= Work instruction =
Going from the top of the data below, give again each line through the one containing "W4Mo3(11-20) surface; R3m, no.", both ends kept.

= Extracted data =
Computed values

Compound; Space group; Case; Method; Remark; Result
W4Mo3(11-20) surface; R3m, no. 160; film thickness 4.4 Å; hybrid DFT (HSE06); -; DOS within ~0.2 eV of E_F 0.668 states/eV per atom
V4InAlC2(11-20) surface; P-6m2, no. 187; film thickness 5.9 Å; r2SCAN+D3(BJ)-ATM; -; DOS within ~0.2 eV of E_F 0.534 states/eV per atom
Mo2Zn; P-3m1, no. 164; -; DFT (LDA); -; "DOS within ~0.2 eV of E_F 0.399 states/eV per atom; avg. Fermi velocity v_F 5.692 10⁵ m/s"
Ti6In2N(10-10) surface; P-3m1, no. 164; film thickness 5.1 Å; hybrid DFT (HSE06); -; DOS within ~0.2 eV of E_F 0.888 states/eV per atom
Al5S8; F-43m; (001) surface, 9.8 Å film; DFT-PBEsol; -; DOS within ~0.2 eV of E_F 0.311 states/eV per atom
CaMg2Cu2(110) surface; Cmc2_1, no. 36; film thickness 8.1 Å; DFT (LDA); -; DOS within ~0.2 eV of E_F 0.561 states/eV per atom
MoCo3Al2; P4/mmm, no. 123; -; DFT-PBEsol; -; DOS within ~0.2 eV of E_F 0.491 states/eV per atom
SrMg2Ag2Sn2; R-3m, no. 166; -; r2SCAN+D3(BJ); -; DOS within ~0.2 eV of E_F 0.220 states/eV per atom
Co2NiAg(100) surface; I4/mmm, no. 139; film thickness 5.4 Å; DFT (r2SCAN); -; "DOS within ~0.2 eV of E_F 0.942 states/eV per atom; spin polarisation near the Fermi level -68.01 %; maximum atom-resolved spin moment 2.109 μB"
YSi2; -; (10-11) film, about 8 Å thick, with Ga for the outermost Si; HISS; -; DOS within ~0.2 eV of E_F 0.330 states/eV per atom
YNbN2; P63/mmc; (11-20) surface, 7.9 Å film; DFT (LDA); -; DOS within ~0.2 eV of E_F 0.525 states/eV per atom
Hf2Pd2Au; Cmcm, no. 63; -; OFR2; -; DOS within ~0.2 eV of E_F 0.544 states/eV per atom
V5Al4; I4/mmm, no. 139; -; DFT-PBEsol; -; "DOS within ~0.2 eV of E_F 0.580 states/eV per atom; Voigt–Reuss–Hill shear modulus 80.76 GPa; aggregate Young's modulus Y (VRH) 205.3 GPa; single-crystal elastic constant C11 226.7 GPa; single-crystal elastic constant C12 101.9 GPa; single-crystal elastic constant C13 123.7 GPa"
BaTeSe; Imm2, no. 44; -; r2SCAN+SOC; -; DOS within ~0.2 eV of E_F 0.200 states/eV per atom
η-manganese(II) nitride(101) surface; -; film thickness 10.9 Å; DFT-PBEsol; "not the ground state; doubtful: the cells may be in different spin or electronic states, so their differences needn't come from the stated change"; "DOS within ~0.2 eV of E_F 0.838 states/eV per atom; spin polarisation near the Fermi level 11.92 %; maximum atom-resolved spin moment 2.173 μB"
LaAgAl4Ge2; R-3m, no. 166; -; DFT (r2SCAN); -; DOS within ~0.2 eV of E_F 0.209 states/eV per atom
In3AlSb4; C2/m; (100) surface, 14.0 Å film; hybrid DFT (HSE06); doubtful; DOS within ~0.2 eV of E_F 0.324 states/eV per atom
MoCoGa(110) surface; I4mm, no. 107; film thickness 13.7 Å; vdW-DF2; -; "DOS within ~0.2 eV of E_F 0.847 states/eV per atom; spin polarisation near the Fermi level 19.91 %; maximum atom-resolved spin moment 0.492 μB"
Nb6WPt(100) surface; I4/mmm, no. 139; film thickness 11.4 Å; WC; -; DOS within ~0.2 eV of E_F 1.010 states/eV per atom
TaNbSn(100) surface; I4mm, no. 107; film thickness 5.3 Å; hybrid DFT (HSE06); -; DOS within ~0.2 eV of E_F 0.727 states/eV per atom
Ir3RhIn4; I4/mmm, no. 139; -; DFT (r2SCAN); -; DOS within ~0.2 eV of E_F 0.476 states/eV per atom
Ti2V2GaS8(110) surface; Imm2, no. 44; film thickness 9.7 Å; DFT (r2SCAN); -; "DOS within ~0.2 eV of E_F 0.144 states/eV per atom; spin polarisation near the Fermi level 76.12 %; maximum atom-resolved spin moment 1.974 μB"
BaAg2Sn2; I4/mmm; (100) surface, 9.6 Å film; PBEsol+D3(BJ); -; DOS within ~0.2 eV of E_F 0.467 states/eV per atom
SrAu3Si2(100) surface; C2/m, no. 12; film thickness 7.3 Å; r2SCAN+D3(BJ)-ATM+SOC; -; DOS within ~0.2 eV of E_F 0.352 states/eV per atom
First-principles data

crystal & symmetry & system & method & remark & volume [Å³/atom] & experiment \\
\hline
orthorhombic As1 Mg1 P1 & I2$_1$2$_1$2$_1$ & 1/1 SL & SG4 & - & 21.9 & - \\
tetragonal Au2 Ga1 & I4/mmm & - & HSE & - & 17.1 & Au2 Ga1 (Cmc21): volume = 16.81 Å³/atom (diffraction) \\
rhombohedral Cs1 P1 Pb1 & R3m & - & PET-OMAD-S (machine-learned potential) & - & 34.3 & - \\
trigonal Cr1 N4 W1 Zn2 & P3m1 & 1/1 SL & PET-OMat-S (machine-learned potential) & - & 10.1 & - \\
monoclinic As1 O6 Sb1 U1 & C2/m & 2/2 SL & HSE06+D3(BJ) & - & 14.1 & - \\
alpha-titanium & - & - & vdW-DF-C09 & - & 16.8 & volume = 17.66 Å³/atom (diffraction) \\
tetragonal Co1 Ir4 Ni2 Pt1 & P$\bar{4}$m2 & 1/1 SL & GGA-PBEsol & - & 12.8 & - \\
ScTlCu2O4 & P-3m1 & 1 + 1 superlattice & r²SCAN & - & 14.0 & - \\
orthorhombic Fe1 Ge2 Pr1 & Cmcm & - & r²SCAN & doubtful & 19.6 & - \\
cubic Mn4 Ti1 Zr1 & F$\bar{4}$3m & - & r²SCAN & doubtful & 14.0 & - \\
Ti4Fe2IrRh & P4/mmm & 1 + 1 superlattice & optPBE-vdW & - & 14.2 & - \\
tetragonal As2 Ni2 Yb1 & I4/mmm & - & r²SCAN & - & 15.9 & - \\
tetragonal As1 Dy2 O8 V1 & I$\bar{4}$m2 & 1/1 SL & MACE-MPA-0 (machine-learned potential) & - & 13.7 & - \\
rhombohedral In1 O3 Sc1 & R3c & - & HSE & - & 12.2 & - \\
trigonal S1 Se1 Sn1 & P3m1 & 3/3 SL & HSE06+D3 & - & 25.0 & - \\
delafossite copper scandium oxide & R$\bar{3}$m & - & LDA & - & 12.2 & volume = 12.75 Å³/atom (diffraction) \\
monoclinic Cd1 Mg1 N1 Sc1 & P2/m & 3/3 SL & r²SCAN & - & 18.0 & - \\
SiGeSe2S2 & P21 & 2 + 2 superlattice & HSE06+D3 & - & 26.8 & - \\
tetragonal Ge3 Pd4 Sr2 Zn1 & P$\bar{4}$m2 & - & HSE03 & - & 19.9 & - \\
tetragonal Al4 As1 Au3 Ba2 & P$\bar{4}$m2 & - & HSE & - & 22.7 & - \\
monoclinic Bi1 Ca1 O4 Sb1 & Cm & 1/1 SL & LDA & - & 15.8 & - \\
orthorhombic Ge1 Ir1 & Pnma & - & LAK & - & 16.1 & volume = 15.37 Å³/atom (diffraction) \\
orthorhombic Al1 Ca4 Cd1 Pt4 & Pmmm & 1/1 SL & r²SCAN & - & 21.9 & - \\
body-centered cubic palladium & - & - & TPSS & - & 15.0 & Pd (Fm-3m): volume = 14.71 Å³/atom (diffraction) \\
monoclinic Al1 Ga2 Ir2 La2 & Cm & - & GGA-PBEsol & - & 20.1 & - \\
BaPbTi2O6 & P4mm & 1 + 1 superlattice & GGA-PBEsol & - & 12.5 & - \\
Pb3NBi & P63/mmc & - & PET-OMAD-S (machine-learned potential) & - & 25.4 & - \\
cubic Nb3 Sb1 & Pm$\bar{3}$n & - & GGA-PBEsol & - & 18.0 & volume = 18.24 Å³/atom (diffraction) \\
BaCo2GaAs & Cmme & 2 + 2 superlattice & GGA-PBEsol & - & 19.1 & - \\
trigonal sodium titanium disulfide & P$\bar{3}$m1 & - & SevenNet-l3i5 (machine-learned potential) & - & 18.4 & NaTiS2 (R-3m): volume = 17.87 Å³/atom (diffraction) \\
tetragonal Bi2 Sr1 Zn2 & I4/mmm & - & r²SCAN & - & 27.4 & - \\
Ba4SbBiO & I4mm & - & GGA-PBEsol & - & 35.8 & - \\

= Answer to the problem =
Computed values

Compound; Space group; Case; Method; Remark; Result
W4Mo3(11-20) surface; R3m, no. 160; film thickness 4.4 Å; hybrid DFT (HSE06); -; DOS within ~0.2 eV of E_F 0.668 states/eV per atom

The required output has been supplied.